The Ring of Gaussian Integers Z(i)

# The Ring of Gaussian Integers Z(i)

Recall from the Rings page that if $+$ and $*$ are binary operations on the set $R$, then $R$ is called a ring under $+$ and $*$ denoted $(R, +, *)$ when the following are satisfied:

• 1. For all $a, b \in R$ we have that $(a + b \in R)$ (Closure under $+$).
• 2. For all $a, b, c \in R$, $a + (b + c) = (a + b) + c$ (Associativity of elements in $R$ under $+$).
• 3. There exists an $0 \in R$ such that for all $a \in R$ we have that $a + 0 = a$ and $0 + a = a$ (The existence of an identity element $0$ of $R$ under $+$).
• 4. For all $a \in R$ there exists a $-a \in R$ such that $a + (-a) = 0$ and $(-a) + a = 0$ (The existence of inverses for each element in $R$ under $+$).
• 5. For all $a, b \in R$ we have that $a + b = b + a$ (Commutativity of elements in $R$ under $+$).
• 6. For all $a, b \in R$ we have that $a * b = b * a$ (Closure under $*$).
• 7. For all $a, b, c \in R$, $a * (b * c) = (a * b) * c$ (Associativity of elements in $R$ under $*$).
• 8. There exists a $1 \in R$ such that for all $a \in R$ we have that $a * 1 = a$ and $1 * a = a$ (The existence of an identity element $1$ of $R$ under $*$).
• 9. For all $a, b, c \in R$ we have that $a * (b + c) = (a * b) + (b * c)$ and $(a + b) * c = (a * c) + (b * c)$ (Distributivity of $*$ over $+$).

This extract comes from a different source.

free-energy barriers to a layer's decomposition on metals were 51% off, mostly too high, which misses, and is no better than guessing one value for all (rev-vdW-DF2 was 50% off, and misses). The worst was four times too high, in a perfect layer that left its fragments no free site, and 3 more layers gave no value. The 10 chances that a precursor reacts at a collision were 4.2 decades off, too high in 8, which misses, and is no better than guessing one value for all (rev-vdW-DF2 was 4.0 decades off, too high in 8, and misses). About half of those references are our estimates from the dose that saturates a face, whereas the calculation is for its best site. The 12 chances that H₂ or CH₄ reacts at a collision with a metal were 1.6 decades off, too high in 12, which passes (rev-vdW-DF2 was 1.0 decades off, too high in 10, and passes). The 43 full layers' densities were 27% off, which misses. On metals the outcome was right for 42 of 43 molecules that react on heating, and 18 of 27 that leave whole, which misses. Another 5 of its slowest cases hadn't ended. No rate was checked for a precursor of Mo, Ru or Hf, on a native oxide, or for any precursor on a layer.", "definitions": "Energies are electronic ones, in eV, with no zero-point term. A binding energy, a top and a reaction energy count from the surface and the molecule apart, and are negative where they lie lower. A reaction's top is its highest saddle, or what stands in for one, and its products may lie higher still. Its barrier is that top above the whole molecule's bound state, as it's given. No barrier was searched between that state and the gas or a path's start, so the desorption barrier is taken as the binding's size. A table of the fastest reaction's rates takes each method's own fastest at each temperature. But on a layer each reaction's way in from the gas was followed too, and gives the top where it's the harder step. A star marks what is bound to the surface, and ·H a molecule or ligand that has taken up a hydrogen.", "rates": {"about": "Rates are by transition-state theory, from each named method's energies on r²SCAN+rVV10's structures, with a value for each temperature. The spread is the range of the methods' logarithms. rev-vdW-DF2 and optB88-vdW are close kin, so their agreement shows little. Gases are ideal, with their translation, rigid rotation, symmetry number and spin. Calculated vibrations are r²SCAN+rVV10's harmonic ones, of the whole molecule and of the surface's light atoms that it engages. A small imaginary one counts as real, and any under 50 cm⁻¹ is raised to that. Vibrations from the clean face are r²SCAN+rVV10's harmonic ones for the same state without the inhibitor, so they leave out any entropy that crowding takes. Estimated vibrations come from a rule of ours, which turns a gas's rigid motions into soft vibrations and is fitted to calculated ones, so their prefactors are only typical ones. On 919 calculated states, most of them outside that fit, it misses the free energy's thermal part by 12% on average (about 13-fold in a rate at 280 °C), and by far more with bulky ligands, so it's shifted to match a like calculated state where there is one. Every site is taken to cover 0.2 nm², to match the calculated one, to ignore its neighbours and to trap each molecule that strikes it while it's empty. Desorption follows from that by detailed balance. “At once” marks a constant over kT/h, about 10¹³ s⁻¹, where this theory fails and no spread is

We will now look at the ring of Gaussian integers, $\mathbb{Z} (i)$. We first define a Gaussian integer.

 Definition: A Gaussian integer is a number of the form $a + bi$ where $a, b \in \mathbb{Z}$ and $i^2 = -1$.

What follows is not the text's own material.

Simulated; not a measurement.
{"formula": "Sc4Te5S", "space_group": "C2/m", "property": "Seebeck coefficient against doping and temperature", "of": {"carriers": "holes"}, "method": {"name": "Boltzmann equation at a constant relaxation time, on r²SCAN's bands with spin–orbit coupling and without rVV10", "program": "The DFT code and BoltzTraP2 26.3.1", "known_error": "In our tests on six undoped semimetals at 300 K, it had the wrong sign in four, and missed the measured coefficients by 9 to 177 μV/K. In later tests with the DFT code on ScAs and WSi₂, whose bands overlap by over 1 eV, it had the right signs, and missed their small coefficients by up to 7 μV/K. Our only test on a doped crystal whose bands overlap by over 0.1 eV in r²SCAN was Cu₃SbSe₄, which is really a semiconductor, and there it missed measured coefficients by up to 340 μV/K."}, "notes": ["BoltzTraP2 interpolated the bands from 796 k-points that symmetry leaves distinct, and misses further points near the edges by about 5 meV.", "Each mass is that of one parabolic band with as many holes and the same conductivity or Seebeck coefficient. Those are of the holes alone, and count the undoped crystal's own among them.", "The values without an axis are for grains of all orientations side by side. In so low a symmetry the axes are the conductivity's principal ones, which are found anew at each doping and temperature.", "While one sign of carrier conducts, the coefficient depends on how the relaxation time changes with energy, and not on its length. The second set of values has scattering in proportion to the density of states, which in doped crystals missed measurements by more, nearly always falling short, and sometimes had the wrong sign. Among undoped semimetals it had the measured sign in CoSi, NbP, NbAs, TaAs and ScAs, but on r²SCAN's bands not in Fe₂VAl.", "Doping only moves the Fermi level in the static crystal's bands, which is crude at 10²¹ per cm³. Phonon drag and polarons are left out, and whether the crystal can be so doped or so heated isn't calculated."], "caution": "Some of these results are doubtful; see the notes after them.", "structure": {"cell": {"a": 17.528, "b": 3.977, "c": 8.124, "beta": 102.8}, "sites": [["Sc", "4i", 0.1618, 0, 0.5834], ["Sc", "4i", 0.4986, 0, 0.2582], ["Te", "2a", 0, 0, 0], ["Te", "4i", 0.3338, 0, 0.6741], ["Te", "4i", 0.3352, 0, 0.1658], ["S", "2c", 0, 0, 0.5]], "relaxed_in": "r²SCAN+rVV10", "starting_structure": "a calculated one from the Alexandria database"}, "values": {"net_doping_per_cm3": [1e+18, 1e+19, 1e+20, 1e+21], "seebeck_coefficient_microvolt_per_K": {"300 K": [11, 11, 11, 11], "600 K": [3, 3, 6, 16], "900 K": [-6, -6, -3, 15]}, "seebeck_coefficient_with_scattering_by_density_of_states_microvolt_per_K": {"300 K": [-12, -12, -10, 6], "600 K": [-21, -21, -19, 0], "900 K": [-27, -26, -25, -9]}, "seebeck_coefficient_by_axis_microvolt_per_K": {"best conducting": {"300 K": [11, 12, 15, 18], "600 K": [6, 7, 11, 27], "900 K": [2, 2, 6, 28]}, "second": {"300 K": [2, 2, 2, 7], "600 K": [-15, -15, -12, 5], "900 K": [-30, -29, -26, -5]}, "third": {"300 K": [22, 21, 17, -3], "600 K": [24, 23, 21, 0], "900 K": [12, 12, 13, 6]}}, "conductivity_over_relaxation_time_1e18_per_ohm_m_s": {"300 K": [42, 42, 43, 50], "600 K": [44, 44, 44, 50], "900 K": [47, 47, 47, 50]}, "conductivity_over_relaxation_time_by_axis_1e18_per_ohm_m_s": {"best conducting": {"300 K": [58, 58, 60, 81], "600 K": [64, 64, 65, 81], "900 K": [71, 71, 71, 81]}, "second": {"300 K": [40, 40, 40, 41], "600 K": [42, 41, 41, 42], "900 K": [45, 44, 44, 41]}, "third": {"300 K": [27, 27, 28, 27], "600 K": [26, 26, 26, 28], "900 K": [26, 26, 26, 28]}}, "undoped_seebeck_coefficient_microvolt_per_K": {"300 K": 10, "600 K": 3, "900 K": -6}, "undoped_seebeck_coefficient_with_scattering_by_density_of_states_microvolt_per_K": {"300 K": -12, "600 K": -21, "900 K": -27}, "undoped_seebeck_coefficient_by_axis_microvolt_per_K": {"best conducting": {"300 K": 11, "600 K": 6, "900 K": 2}, "second": {"300 K": 2, "600 K": -15, "900 K": -30}, "third": {"300 K": 22, "600 K": 24, "900 K": 12}}, "undoped_conductivity_over_relaxation_time_1e18_per_ohm_m_s": {"300 K": 42, "600 K": 44, "900 K": 47}, "undoped_conductivity_over_relaxation_time_by_axis_1e18_per_ohm_m_s": {"best conducting": {"300 K": 58, "600 K": 64, "900 K": 71}, "second": {"300 K": 40, "600 K": 42, "900 K": 45}, "third": {"300 K": 27, "600 K": 25, "900 K": 26}}, "undoped_carriers_of_each_sign_per_cm3": {"300 K": 3.2e+20, "600 K": 3.8e+20, "900 K": 4.7e+20}, "fermi_level_below_the_valence_band_top_eV": {"300 K": [0.23, 0.23, 0.25, 0.37], "600 K": [0.23, 0.23, 0.24, 0.36], "900 K": [0.22, 0.22, 0.23, 0.36]}, "conductivity_mass_in_electron_masses": {"300 K": [0.42, 0.42, 0.44, 0.76], "600 K": [0.52, 0.52, 0.54, 0.79], "900 K": [0.63, 0.64, 0.65, 0.87]}, "seebeck_mass_in_electron_masses": {"300 K": [1.0, 1.0, 0.97, 0.85], "600 K": [0.95, 0.95, 0.94, 0.81], "900 K": [0.92, 0.92, 0.91, 0.81]}, "highest_power_factor_over_relaxation_time_1e10_W_per_m_K2_s": {"300 K": 0.64, "600 K": 1.3, "900 K": 1.2}, "doping_at_that_power_factor_per_cm3": {"300 K": 1e+21, "600 K": 1e+21, "900 K": 1e+21}, "seebeck_coefficient_at_that_power_factor_microvolt_per_K": {"300 K": 11, "600 K": 16, "900 K": 15}, "overlap_of_these_bands_eV": 0.61}, "ground_state": {"method": "r²SCAN+rVV10", "program": "dft", "energy_above_hull_meV_per_atom": 108, "magnetic_order": "none"}, "notes_on_the_results": {"notes": ["The undoped crystal's own electrons and holes change the coefficient by 10 μV/K or more up to 10²¹ per cm³ at 300 K, up to 10²¹ at 600 K and up to 10²¹ at 900 K, and the second set's often at heavier doping and lower temperature too. Those values, of which some even have their sign reversed, hang on the overlap, and on giving electrons and holes the same relaxation time. r²SCAN can close a real gap.", "The bands have an overlap of 0.61 eV, against an overlap of 0.53 eV without spin–orbit coupling. A narrow gap or an overlap can change much with the method, and these results with it.", "Within 0.3 eV of their top, the valence bands have maxima at Γ (one valley), at a point near k = (0.02, 0, 0.33) (2 valleys, 0.11 eV lower), at the zone-boundary point k = (1, 0, −0.5) (one valley, 0.12 eV lower) and at a point near k = (0.01, 0.11, −0.06) (2 valleys, 0.22 eV lower). Here k is in the reciprocal axes of the conventional cell. Valleys with a barrier of under 15 meV between them count as one.", "If the real crystal has a gap, even HSE06 may leave it too narrow or closed, since the structure was relaxed without one, which can move the bonds that set it.", "The undoped values hang on the overlap, and the coefficient above all on the assumption that electrons and holes have the same relaxation time. At 300 and 600 K the two sets disagree even in its sign, so the bands alone don't settle it.", "The highest power factor is sought among the dopings of 10¹⁷ to 10²¹ per cm³ that give the coefficient the carriers' own sign, and leave the Fermi level within 0.5 eV of the overlap. At 300, 600 and 900 K it is still rising at one of those limits. At 300, 600 and 900 K its coefficient is under 100 μV/K in size, so the carriers' own conduction of heat would leave a poor thermoelectric."]}, "run_times": {"this_property": ["r²SCAN single point (10 atoms, 36 k-points): 10 s on 4 vCPUs (Intel Xeon Platinum 8175M).", "r²SCAN single point (10 atoms, 405 k-points): 7 s on 16 vCPUs (AMD EPYC).", "r²SCAN single point with band energies (10 atoms, 160 k-points, bands at 239 k-points): 30 s on 16 vCPUs (Intel Xeon).", "r²SCAN single point with band energies, 2 runs (10 atoms, 160 k-points): 26 s (bands at 11 k-points) and 31 s (bands at 21 k-points) on 4 vCPUs (Intel Xeon).", "r²SCAN+SOC single point with band energies, 5 runs (10 atoms, 192 k-points): from 24 s (bands at 50 k-points) to 91 s (bands at 227 k-points) on 16 vCPUs, summing to 4.0 min.", "BoltzTraP2, band interpolation and Boltzmann transport (10 atoms, 13 bands, 796 irreducible k-points): 47 s on 4 vCPUs (AMD EPYC).", "BoltzTraP2, band interpolation and search for valleys (10 atoms, 13 bands, 796 irreducible k-points): 37 s on 4 vCPUs (AMD EPYC).", "Together these used 83 vCPU-minutes."]}}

For example, the numbers $2 + 3i$ is a Gaussian integer, however, $\frac{1}{2} + 2i$ is not a Gaussian integer.

We will now prove that $(\mathbb{Z}(i), +, *)$ forms a ring where $+$ denotes standard addition and $*$ denotes standard multiplication.

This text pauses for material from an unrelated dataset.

0.2185], ["Si", 0.0, 0.0, 0.2185], ["Si", 0.1667, 0.3333, 0.2185], ["Si", 0.3333, 0.6667, 0.2185], ["Si", 0.3333, 0.1667, 0.2185], ["Si", 0.5, 0.5, 0.2185], ["Si", 0.6667, 0.8333, 0.2185], ["Si", 0.5, 1.0, 0.2185], ["Si", 0.6667, 0.3333, 0.2185], ["Si", 0.8333, 0.6667, 0.2185], ["Si", 0.8333, 0.1667, 0.2185], ["C", 0.1667, 0.6667, 0.2322], ["C", 0.3333, 0.0, 0.2322], ["C", 0.1667, 0.1667, 0.2322], ["C", 0.3333, 0.5, 0.2322], ["C", 0.5, 0.8333, 0.2322], ["C", 0.5, 0.3333, 0.2322], ["C", 0.6667, 0.6667, 0.2322], ["C", 0.8333, 0.0, 0.2322], ["C", 0.6667, 0.1667, 0.2322], ["C", 0.8333, 0.5, 0.2322], ["C", 0.0, 0.8333, 0.2322], ["C", 0.0, 0.3333, 0.2322], ["H", 0.1667, 0.6667, 0.2554], ["H", 0.3333, 0.0, 0.2554], ["H", 0.1667, 0.1667, 0.2554], ["H", 0.3333, 0.5, 0.2554], ["H", 0.5, 0.8333, 0.2554], ["H", 0.5, 0.3333, 0.2554], ["H", 0.6667, 0.6667, 0.2554], ["H", 0.8333, 0.0, 0.2554], ["H", 0.6667, 0.1667, 0.2554], ["H", 0.8333, 0.5, 0.2554], ["H", 0.0, 0.8333, 0.2554], ["H", 0.0, 0.3333, 0.2554], ["O", 0.9246, 0.2291, 0.8514], ["Zn", 0.2877, 0.4463, 0.8484], ["Zn", 0.2523, 0.2836, 0.7156], ["O", 0.8625, 0.4208, 0.9055], ["O", 0.1818, 0.503, 0.681], ["O", 0.0058, 0.0066, 0.963], ["O", 0.1198, 0.7998, 0.8593], ["O", 0.2953, 0.2737, 0.8522], ["O", 0.4396, 0.5019, 0.7906], ["O", 0.2984, 0.7128, 0.7624], ["O", 0.994, 0.4995, 0.9641], ["Zn", 0.062, 0.3333, 0.7479], ["Zn", 0.9246, 0.6265, 0.8175], ["O", 0.5345, 0.0654, 0.7459], ["Zn", 0.5878, 0.3327, 0.7096], ["O", 0.8522, 0.9014, 0.9021], ["O", 0.0262, 0.2633, 0.7885], ["Zn", 0.818, 0.9999, 0.6519], ["O", 0.2136, 0.056, 0.8973], ["Zn", 0.5773, 0.1941, 0.8225], ["Zn", 0.1624, 0.6334, 0.8536], ["O", 0.4977, 0.9923, 0.6305], ["O", 0.7027, 0.9351, 0.8488], ["Zn", 0.7139, 0.2084, 0.7648], ["O", 0.5939, 0.8399, 0.7921], ["Zn", 0.8209, 0.3411, 0.9431], ["O", 0.673, 0.84, 0.9634], ["Zn", 0.8406, 0.8329, 0.9424], ["Zn", 0.1795, 0.0035, 0.9399], ["Zn", 0.839, 0.1784, 0.7017], ["O", 0.6712, 0.9952, 0.6915], ["Zn", 0.6663, 0.6618, 0.6535], ["Zn", 0.8193, 0.4831, 0.6529], ["O", 0.6804, 0.0334, 0.8997], ["O", 0.0663, 0.1456, 0.7322], ["Ta", 0.9586, 0.3512, 0.816], ["Zn", 0.2493, 0.6351, 0.7187], ["Zn", 0.0232, 0.1929, 0.9446], ["O", 0.2604, 0.4612, 0.7373], ["O", 0.4351, 0.0733, 0.8569], ["O", 0.0717, 0.6646, 0.7253], ["Zn", 0.6382, 0.6455, 0.88], ["O", 0.1714, 0.3462, 0.6303], ["O", 0.9862, 0.4931, 0.6303], ["O", 0.7498, 0.616, 0.8006], ["Zn", 0.739, 0.4715, 0.7738], ["O", 0.3328, 0.6559, 0.6302], ["O", 0.0939, 0.8009, 0.8024], ["Zn", 0.3381, 0.8357, 0.9469], ["O", 0.5973, 0.356, 0.8475], ["Zn", 0.1814, 0.8644, 0.7059], ["O", 0.8526, 0.3548, 0.6807], ["Zn", 0.4971, 0.6469, 0.9479], ["O", 0.3265, 0.1716, 0.6302], ["O", 0.5016, 0.5893, 0.8483], ["Zn", 0.471, 0.894, 0.7718], ["Zn", 0.1397, 0.7589, 0.7642], ["O", 0.1762, 0.3397, 0.9645], ["O", 0.5725, 0.2816, 0.7828], ["Zn", 0.4952, 0.3276, 0.9454], ["O", 0.9115, 0.46, 0.7889], ["O", 0.9871, 0.9824, 0.8543], ["O", 0.4898, 0.6475, 0.6802], ["Zn", 0.9765, 0.9974, 0.7029], ["O", 0.1182, 0.9661, 0.6817], ["Zn", 0.1615, 0.1532, 0.6543], ["O", 0.6786, 0.8291, 0.631], ["Zn", 0.3564, 0.6567, 0.8978], ["O", 0.6269, 0.6835, 0.7383], ["O", 0.8415, 0.6697, 0.6311], ["O", 0.504, 0.4915, 0.9657], ["O", 0.7464, 0.4799, 0.7325], ["O", 0.8721, 0.2865, 0.7372], ["Zn", 0.4866, 0.3133, 0.6547], ["O", 0.3309, 0.1583, 0.9638], ["Zn", 0.487, 0.9439, 0.8786], ["O", 0.1721, 0.8353, 0.9653], ["O", 0.5349, 0.6759, 0.9085], ["Zn", 0.6479, 0.1602, 0.6524], ["Zn", 0.6287, 0.8081, 0.7054], ["Zn", 0.9159, 0.474, 0.7161], ["Ta", 0.9999, 0.8453, 0.8806], ["Zn", 0.056, 0.1062, 0.7726], ["O", 0.3203, 0.3329, 0.6765], ["O", 0.8906, 0.9421, 0.7902], ["O", 0.4126, 0.0128, 0.7976], ["O", 0.6641, 0.4973, 0.6769], ["O", 0.6608, 0.3288, 0.9646], ["O", 0.3343, 0.823, 0.693], ["Zn", 0.5561, 0.4795, 0.8209], ["Zn", 0.4997, 0.0087, 0.7051], ["O", 0.6556, 0.328, 0.6293], ["O", 0.8326, 0.1711, 0.963], ["O", 0.1958, 0.5037, 0.8795], ["O", 0.4868, 0.4987, 0.63], ["O", 0.9432, 0.494, 0.845], ["Zn", 0.9986, 0.3732, 0.8893], ["Zn", 0.523, 0.763, 0.8309], ["Zn", 0.664, 0.0053, 0.9413], ["O", 0.4165, 0.2856, 0.7374], ["O", 0.8123, 0.814, 0.6893], ["O", 0.5259, 0.1783, 0.6828], ["Ta", 0.3312, 0.5115, 0.6595], ["Ta", 0.8451, 0.0472, 0.8778], ["Zn", 0.3343, 0.8301, 0.6509], ["O", 0.7496, 0.1819, 0.8062], ["O", 0.2461, 0.9634, 0.744], ["Zn", 0.7082, 0.7509, 0.7783], ["O", 0.2287, 0.1192, 0.7903], ["O", 0.8196, 0.167, 0.6303], ["O", 0.0212, 0.8077, 0.92], ["Ta", 0.3755, 0.1244, 0.767], ["O", 0.997, 0.9996, 0.6296], ["O", 0.4952, 0.3242, 0.9046], ["Zn", 0.77, 0.0097, 0.8091], ["Zn", 0.0125, 0.8392, 0.6497], ["Zn", 0.2854, 0.8973, 0.8288], ["O", 0.3428, 0.6706, 0.9649], ["Zn", 0.9938, 0.6569, 0.9452], ["Zn", 0.7703, 0.4475, 0.8721], ["Zn", 0.001, 0.3453, 0.6547], ["O", 0.8241, 0.6657, 0.8722], ["O", 0.3706, 0.7887, 0.8467], ["O", 0.9763, 0.1513, 0.6761], ["O", 0.1693, 0.8265, 0.6303], ["Ta", 0.3781, 0.1998, 0.8761], ["Zn", 0.7478, 0.6366, 0.7112], ["Zn", 0.0397, 0.9433, 0.8152], ["Zn", 0.4621, 0.4924, 0.75], ["O", 0.3487, 0.8254, 0.9073], ["Zn", 0.3004, 0.5626, 0.7855], ["O", 0.9783, 0.194, 0.9054], ["O", 0.1724, 0.4958, 0.82], ["O", 0.5084, 0.9999, 0.9644], ["O", 0.833, 0.6718, 0.9643]]}, "definitions": "The barrier for holes is the channel's valence edge less the insulator's, and that for electrons is the insulator's conduction edge less the channel's. By our own rule, the glass's valence edge passes over one filled level for every 20 anions, which in oxides usually puts it 0.2 to 0.7 eV under the highest, and with nitrogen can put it further. Its conduction edge passes over up to as many empty levels that are spread over fewer than ten atoms.", "run_times": ["r²SCAN and HSE06 on the channel's crystal (8 atoms): 8 s on 16 vCPUs (Intel Xeon).", "melt, quench and vibrations of the glass with PET-MAD, 6 runs (131 atoms): 2,982 to 3,126 s each on 4 vCPUs (AMD EPYC).", "r²SCAN relaxation of the glass in the DFT code, 6 runs (131 atoms): 144 to 1,215 s each on 16 vCPUs (AMD EPYC, Intel Xeon).", "levels of the glass in the DFT code, once with HSE06 and twice with dielectric-dependent PBE0, 6 runs (131 atoms): 438 to 1,562 s each on 16 vCPUs (AMD EPYC, Intel Xeon).", "melt and quench of the insulator on the channel with PET-MAD, 10 runs (303 atoms): 1,312 to 2,355 s each on 16 vCPUs (AMD EPYC).", "r²SCAN relaxation of the stack in the DFT code, 10 runs (399 atoms): 223 to 503 s each on 16 vCPUs (AMD EPYC, Intel Xeon)."]}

Let $x, y \in \mathbb{Z}(i)$ where $x = a + bi$ and $y = c + di$ where of course, $a, b, c, d \in \mathbb{Z}$.

We first show that $\mathbb{Z} (i)$ is closed under $+$. Noting that the sum of two integers is an integer, we have that:

(1)
\begin{align} \quad x + y = (a + bi) + (c + di) = (a+c) + (b + d)i \in \mathbb{Z}(i) \end{align}

The associativity of $\mathbb{Z}(i)$ is inherited from the associativity of the complex numbers $\mathbb{C}$ under the same operation, so we will skip showing this outright.

The additive identity for $+$ is $0 = 0 + 0i$ since:

(2)
\begin{align} \quad x + 0 = (a + bi) + (0 + 0i) = (a + 0) + (b + 0)i = a + bi = x \end{align}

And similarly:

(3)
\begin{align} \quad 0 + x = (0 + 0i) + (a + bi) = (0 + a) + (0 + b)i = a + bi = x \end{align}

The inverse element under $+$ for $x$ is $-x = -a - bi$ since:

(4)
\begin{align} \quad x + (-x) = (a + bi) + (-a - bi) = (a - a) + (b - b)i = 0 + 0i = 0 \end{align}

And similarly:

(5)
\begin{align} \quad (-x) + x = (-a - bi) + (a + bi) = (-a + a) + (-b + b)i = 0 + 0i = 0 \end{align}

The commutativity of $+$ is also inherited from the commutativity of $+$ on $\mathbb{C}$ so we will not reverify it here.

We now show that $\mathbb{Z}(i)$ is closed under $*$. Noting that the product of two integers is an integer, we have that:

(6)
\begin{align} \quad x * y = (a + bi) * (c + di) = (ac - bd) + (ad + bc)i \in \mathbb{Z}(i) \end{align}

The associativity of $*$ is inherited from the associativity of $*$ on $\mathbb{C}$ (once again, verify this if you need to)!

The identity element of $*$ is $1 + 0i \in \mathbb{Z}(i)$.

Lastly, it's not hard to see that the distributivity of $*$ over $+$ is… you guessed it… inherited from the distributivity of $*$ over $+$ on $\mathbb{C}$.

Therefore, we have verified all of the ring axioms and so $(\mathbb{Z}(i), +, *)$ is a ring.